• Exercise
Every line in the listing is to be echoed verbatim.
■ ■ ■ ■ ■ ■ ■
{"compound": "intermetallic Ta3WRu2", "space_group": "P4/mmm, No. 123", "method": "DFT (r2SCAN)", "electronic DOS in a window of about ±0.2 eV centered on the Fermi energy [states/eV per atom]": 0.673}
| compound | space group | case | experimental value | method | result |
|---|---|---|---|---|---|
| cubic Sc2OsPb | Fm-3m | - | - | DFT-r2SCAN | formation energy -0.29 eV per atom |
| tetragonal KLiS | P4/nmm | - | - | DFT-r2SCAN | density 2.01 g/cm³; energy above competing phases -41 meV/atom; cohesive energy 3.22 eV/atom |
| orthorhombic YTl2 | Cmmm | - | - | DFT-r2SCAN | magnetic moment 0.00 μB per atom |
| (111) orthorhombic NbWB2 surface | Amm2 | - | - | DFT-r2SCAN | surface energy 2.79 J/m² |
| orthorhombic Li3BiSiO5 | Pna21 | - | - | DFT-r2SCAN | bulk modulus 61 GPa |
| hexagonal TmMnGe | P-62m | - | - | DFT-r2SCAN | bulk modulus 86 GPa |
| orthorhombic V3Sn | Cmcm | - | - | DFT-r2SCAN | largest atomic moment 0.95 μB; magnetisation 0.00 T; size of the spin polarisation at Fermi level 0.00 %; lead of parallel spins over the best other order -16 meV per magnetic atom |
| (331) cubic Cu2HfSn surface | Fm-3m | - | - | DFT-r2SCAN | work function 4.67 eV |
| (001) monoclinic ordered NiGe0.75Si0.25 surface | P21/m | spin-paired calculation | - | DFT-r2SCAN | surface energy 1.53 J/m² |
| (12-32) rhombohedral KLi6TaO6 surface | R-3m | - | - | r²SCAN+rVV10 | surface energy 1.02 J/m² |
| monoclinic La2Fe2P2N | C2/m | - | - | DFT-r2SCAN | formation energy -1.11 eV per atom |
| rhombohedral MgHfO3 | R3c | - | - | DFT-HSE06 | theoretical least direct gap 6.94 eV |
| chalcopyrite MgSnAs2 | I-42d | - | - | HSEsol | volume 27.0 Å³ per atom |
| monoclinic CsAlTe3 | P21/c | neutral missing Al atom (VAl) | - | DFT-r2SCAN | change of the net moment by a vacancy 1 μB |
| wolframite-type MgWO4 | - | - | band gap 4.06 eV (wolframite, monoclinic) | DFT-HSE06 | theoretical band gap 4.88 eV |
| Mn5Ga6 | C2/m | - | - | DFT-r2SCAN | shear modulus 48 GPa; Young's modulus 121 GPa |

[r2SCAN+rVV10] BaCu2As2 (space group I4/mmm): formation energy per atom = -0.63 eV/atom
[rev-vdW-DF2] Hf2SeBr5 (space group Amm2): crystal density = 5.72 g cm⁻³, E_compound − E_competing phases = 51 meV per atom, Fermi-level density of states = 0.13 per eV per atom
[r²SCAN] Na3NbO4 (space group C2/m) (remark: without LO-TO splitting): highest optical phonon frequency at Γ = 774 1/cm
[r2SCAN+D4] PNCl2 (space group Ibca): atomic volume = 22.7 Å3/atom [expt.: PNCl2 (Pnma): volume 22.48 Å³/atom (120 K, diffraction)]
[r2SCAN, averaged at 300 K] chalcopyrite ZnGeP2: average hole effective mass = 0.39 m0 [expt.: hole mass 0.5 m_e (chalcopyrite)]
[G₀W₀@r2SCAN (with r2SCAN's spin-orbit coupling added)] CaHSI (space group Ima2): calculated direct QP gap (G₀W₀+SOC) = 6.27 eV, calculated Eg,dir − Eg (G0W0+SOC) = 0.28 eV
[r2SCAN+rVV10] epsilon-VO(PO4) (space group Cc): formation energy per atom = -2.47 eV/atom [expt.: VO(PO4) (phase not stated): formation enthalpy -1658.5 kJ/mol (298 K)]
[r2SCAN+rVV10, for one domain at 0 K] BaGeP2Se6 (space group P21): absolute value of the piezoelectric charge constant d33 along the c axis = 0.0 pC/N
■ ■ ■ ■ ■ ■ ■
• Written response
{"compound": "intermetallic Ta3WRu2", "space_group": "P4/mmm, No. 123", "method": "DFT (r2SCAN)", "electronic DOS in a window of about ±0.2 eV centered on the Fermi energy [states/eV per atom]": 0.673}
| compound | space group | case | experimental value | method | result |
|---|---|---|---|---|---|
| cubic Sc2OsPb | Fm-3m | - | - | DFT-r2SCAN | formation energy -0.29 eV per atom |
| tetragonal KLiS | P4/nmm | - | - | DFT-r2SCAN | density 2.01 g/cm³; energy above competing phases -41 meV/atom; cohesive energy 3.22 eV/atom |
| orthorhombic YTl2 | Cmmm | - | - | DFT-r2SCAN | magnetic moment 0.00 μB per atom |
| (111) orthorhombic NbWB2 surface | Amm2 | - | - | DFT-r2SCAN | surface energy 2.79 J/m² |
| orthorhombic Li3BiSiO5 | Pna21 | - | - | DFT-r2SCAN | bulk modulus 61 GPa |
| hexagonal TmMnGe | P-62m | - | - | DFT-r2SCAN | bulk modulus 86 GPa |
| orthorhombic V3Sn | Cmcm | - | - | DFT-r2SCAN | largest atomic moment 0.95 μB; magnetisation 0.00 T; size of the spin polarisation at Fermi level 0.00 %; lead of parallel spins over the best other order -16 meV per magnetic atom |
| (331) cubic Cu2HfSn surface | Fm-3m | - | - | DFT-r2SCAN | work function 4.67 eV |
| (001) monoclinic ordered NiGe0.75Si0.25 surface | P21/m | spin-paired calculation | - | DFT-r2SCAN | surface energy 1.53 J/m² |
| (12-32) rhombohedral KLi6TaO6 surface | R-3m | - | - | r²SCAN+rVV10 | surface energy 1.02 J/m² |
| monoclinic La2Fe2P2N | C2/m | - | - | DFT-r2SCAN | formation energy -1.11 eV per atom |
| rhombohedral MgHfO3 | R3c | - | - | DFT-HSE06 | theoretical least direct gap 6.94 eV |
| chalcopyrite MgSnAs2 | I-42d | - | - | HSEsol | volume 27.0 Å³ per atom |
| monoclinic CsAlTe3 | P21/c | neutral missing Al atom (VAl) | - | DFT-r2SCAN | change of the net moment by a vacancy 1 μB |
| wolframite-type MgWO4 | - | - | band gap 4.06 eV (wolframite, monoclinic) | DFT-HSE06 | theoretical band gap 4.88 eV |
| Mn5Ga6 | C2/m | - | - | DFT-r2SCAN | shear modulus 48 GPa; Young's modulus 121 GPa |

[r2SCAN+rVV10] BaCu2As2 (space group I4/mmm): formation energy per atom = -0.63 eV/atom
[rev-vdW-DF2] Hf2SeBr5 (space group Amm2): crystal density = 5.72 g cm⁻³, E_compound − E_competing phases = 51 meV per atom, Fermi-level density of states = 0.13 per eV per atom
[r²SCAN] Na3NbO4 (space group C2/m) (remark: without LO-TO splitting): highest optical phonon frequency at Γ = 774 1/cm
[r2SCAN+D4] PNCl2 (space group Ibca): atomic volume = 22.7 Å3/atom [expt.: PNCl2 (Pnma): volume 22.48 Å³/atom (120 K, diffraction)]
[r2SCAN, averaged at 300 K] chalcopyrite ZnGeP2: average hole effective mass = 0.39 m0 [expt.: hole mass 0.5 m_e (chalcopyrite)]
[G₀W₀@r2SCAN (with r2SCAN's spin-orbit coupling added)] CaHSI (space group Ima2): calculated direct QP gap (G₀W₀+SOC) = 6.27 eV, calculated Eg,dir − Eg (G0W0+SOC) = 0.28 eV
[r2SCAN+rVV10] epsilon-VO(PO4) (space group Cc): formation energy per atom = -2.47 eV/atom [expt.: VO(PO4) (phase not stated): formation enthalpy -1658.5 kJ/mol (298 K)]
[r2SCAN+rVV10, for one domain at 0 K] BaGeP2Se6 (space group P21): absolute value of the piezoelectric charge constant d33 along the c axis = 0.0 pC/N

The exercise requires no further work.